Your brain is constantly in motion. Even when you’re sleeping, it’s firing neurons and there are lots of things going on up there. This makes it want to be a super efficient organ and it rewards you for helping out its efficiency.

Because it handles so much throughout the day, it likes being able to go to default mode or be in a mode that is familiar. That’s what it encourages you to do – find efficiencies that it can do over and over again with minimal energy or thought.

This, in most cases, is really great for you. You don’t want to have to think super deliberately about how to put one foot in front of the other every single time you take a step or have to focus on exactly how to raise a fork to your mouth so you can eat. Creating these efficient pathways frees up thought space to spend energy on more important things.

But there’s a shadow side to this too. Sometimes that efficient pathway stops serving you.

An example of a really detrimental pathway is coming home to have a glass of wine to destress from the day. If we don’t keep that pathway in check and make sure your brain is asking for permission each time, that one glass of wine could lead down the path of some serious drinking. Your brain has associated de-stressing with a glass of wine and it wants to de-stress quickly and efficiently, so it has a desire to increase that association.

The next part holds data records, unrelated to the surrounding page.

Computed values

Ti-Rh-Cu compound Ti₃Rh₄Cu (R-3m) by r2SCAN => permittivity at 633 nm (ε1) 14, permittivity at 633 nm (ε2) 21
Ca-Au-Al compound CaAu₅Al (I-4m2) by r2SCAN => permittivity at 633 nm (ε1) -9.1, permittivity at 633 nm (ε2) 17
ordered Hf₀.₈Ti₀.₂Rh (P4/mmm) by r2SCAN => permittivity at 633 nm (ε1) -2.3, permittivity at 633 nm (ε2) 8.1
Ba₂Sc₂Sn₂O (barium scandium tin oxide) (I4/mmm) by r2SCAN => permittivity at 633 nm (ε1) 5.5, permittivity at 633 nm (ε2) 9.8
Sr-Mg-In compound Sr₃Mg₂In₃ (Immm) by r2SCAN => permittivity at 633 nm (ε1) -7.9, permittivity at 633 nm (ε2) 18
ErNiB₄ (erbium nickel boride) (I4/mmm) by r2SCAN => permittivity at 633 nm (ε1) 1.3, permittivity at 633 nm (ε2) 18
Ti-Pt-In compound TiPt₉In₂ (P4/mmm) by r2SCAN => permittivity at 633 nm (ε1) 5.9, permittivity at 633 nm (ε2) 43
La-Mg-Sn compound LaMg₂Sn (P4/mmm) by r2SCAN => permittivity at 633 nm (ε1) -5.6, permittivity at 633 nm (ε2) 27
Hf-Rh-Cu-Al compound Hf₃Rh₂CuAl₃ (P-62m) by r2SCAN => permittivity at 633 nm (ε1) 0.67, permittivity at 633 nm (ε2) 24
Ba-Pt-Ag compound Ba₄Pt₃Ag (Pmm2) by r2SCAN => permittivity at 633 nm (ε1) 4.0, permittivity at 633 nm (ε2) 12
Y-Zr-Ga compound YZr₂Ga (Cmcm) by r2SCAN => permittivity at 633 nm (ε1) -4.9, permittivity at 633 nm (ε2) 14
AgAu4Zn2Si (R-3m) by r2SCAN => permittivity at 633 nm (ε1) -20, permittivity at 633 nm (ε2) 15
ErFe2B2 (I4/mmm) by r2SCAN => permittivity at 633 nm (ε1) 4.0, permittivity at 633 nm (ε2) 21
CaRh₂P₂ (calcium rhodium phosphide) (I4/mmm) by r2SCAN => permittivity at 633 nm (ε1) -0.51, permittivity at 633 nm (ε2) 18
RhPd₃B₂ (rhodium palladium boride) (C2/m) by r2SCAN => permittivity at 633 nm (ε1) -0.64, permittivity at 633 nm (ε2) 18
ordered Zr₀.₅Ti₀.₅Zn (P4/mmm) by r2SCAN => permittivity at 633 nm (ε1) -1.2, permittivity at 633 nm (ε2) 23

monoclinic Mg3Zn2S2SeTe2 (Cm); r2SCAN; cell volume per atom 25.7 Å³ per atom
Computed values

| Crystal | Space group | System | Method | Remark | Energy of formation [eV] |
|---|---|---|---|---|---|
| LaBrI2 | P21/m | neutral La vacancy, 32-atom cell, from the pure elements | SevenNet-0+D3(BJ) (machine-learned potential) | - | 6.18 |
| Y2Ni3AlSi4 | P-4m2 | neutral Al interstitial, 30-atom cell, from the pure elements | N12 | doubtful: it includes the strain energy of another functional's geometry | 2.73 |
| monoclinic SrTi2O5 | C2 | neutral vacant Ti site (site 3 of 3), 48-atom cell, chemical potentials of the pure elements | BEEF-vdW | doubtful: it includes the strain energy of another functional's geometry | 14.19 |
| trigonal LaCrP2O8 | P-3 | neutral vacant O site (3-fold site), 36-atom cell, chemical potentials of the pure elements | optB88-vdW | doubtful: it includes the strain energy of another functional's geometry | 4.23 |
| monoclinic ordered Sn0.25Ge0.25Si0.5O2 | P2/m | neutral vacant O site (next to 2 Si), 48-atom cell, chemical potentials of the pure elements | r²SCAN+rVV10 | - | 4.59 |
| TaNiSi | P-62m | neutral Ni vacancy, 27-atom cell, from the pure elements | SevenNet-l3i5 (machine-learned potential) | - | 1.51 |
| tetragonal Ir3Pt | P4/mmm | neutral vacant Pt site, 48-atom cell, Ir-rich growth conditions | r2SCAN meta-GGA | - | 1.40 |
| tetragonal PtPd12Sn3 | P4/mmm | neutral vacant Pd site (site 1 of 5), 32-atom cell, chemical potentials of the pure elements | DFT (PBEsol) | - | 1.47 |
| tetragonal ordered Mg0.75Zn0.25Pt | I4/mmm | neutral vacant Zn site, 32-atom cell, chemical potentials of the pure elements | HSE06 hybrid DFT | doubtful: it includes the strain energy of another functional's geometry | 2.16 |
| MgYSn2 | I-42m | neutral Sn vacancy (10-fold site), 32-atom cell, from the pure elements | r2SCAN meta-GGA | - | 2.25 |
| monoclinic CoAlSi | P21/m | neutral Co-on-Si antisite, 36-atom cell, chemical potentials of the pure elements | PET-OMat-S (machine-learned potential) | - | 1.08 |
| hexagonal Sc4GeC2Bi | P-6m2 | neutral vacant Sc site (site 2 of 2), 32-atom cell, chemical potentials of the pure elements | PET-OMAD-S (machine-learned potential) | - | 5.20 |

Of course, this is an extreme example that has other layers to it, but it shows up in minor ways as well.

Do you get up, put the kids on the bus, rush out the door to work, get the kids to and from after school activities, rush through dinner, get them in bed, collapse on the couch before going to bed yourself? Then you get up the next day and repeat.

This is efficient for your brain. It’s predictable. It wants you to stay on this path because it knows what to expect. It knows how to handle this – even if it’s stressful.

But the question is, how is this serving you? What would your days look like if you took control back from your brain? Would you choose to create these same pathways? What is your brain doing without your permission?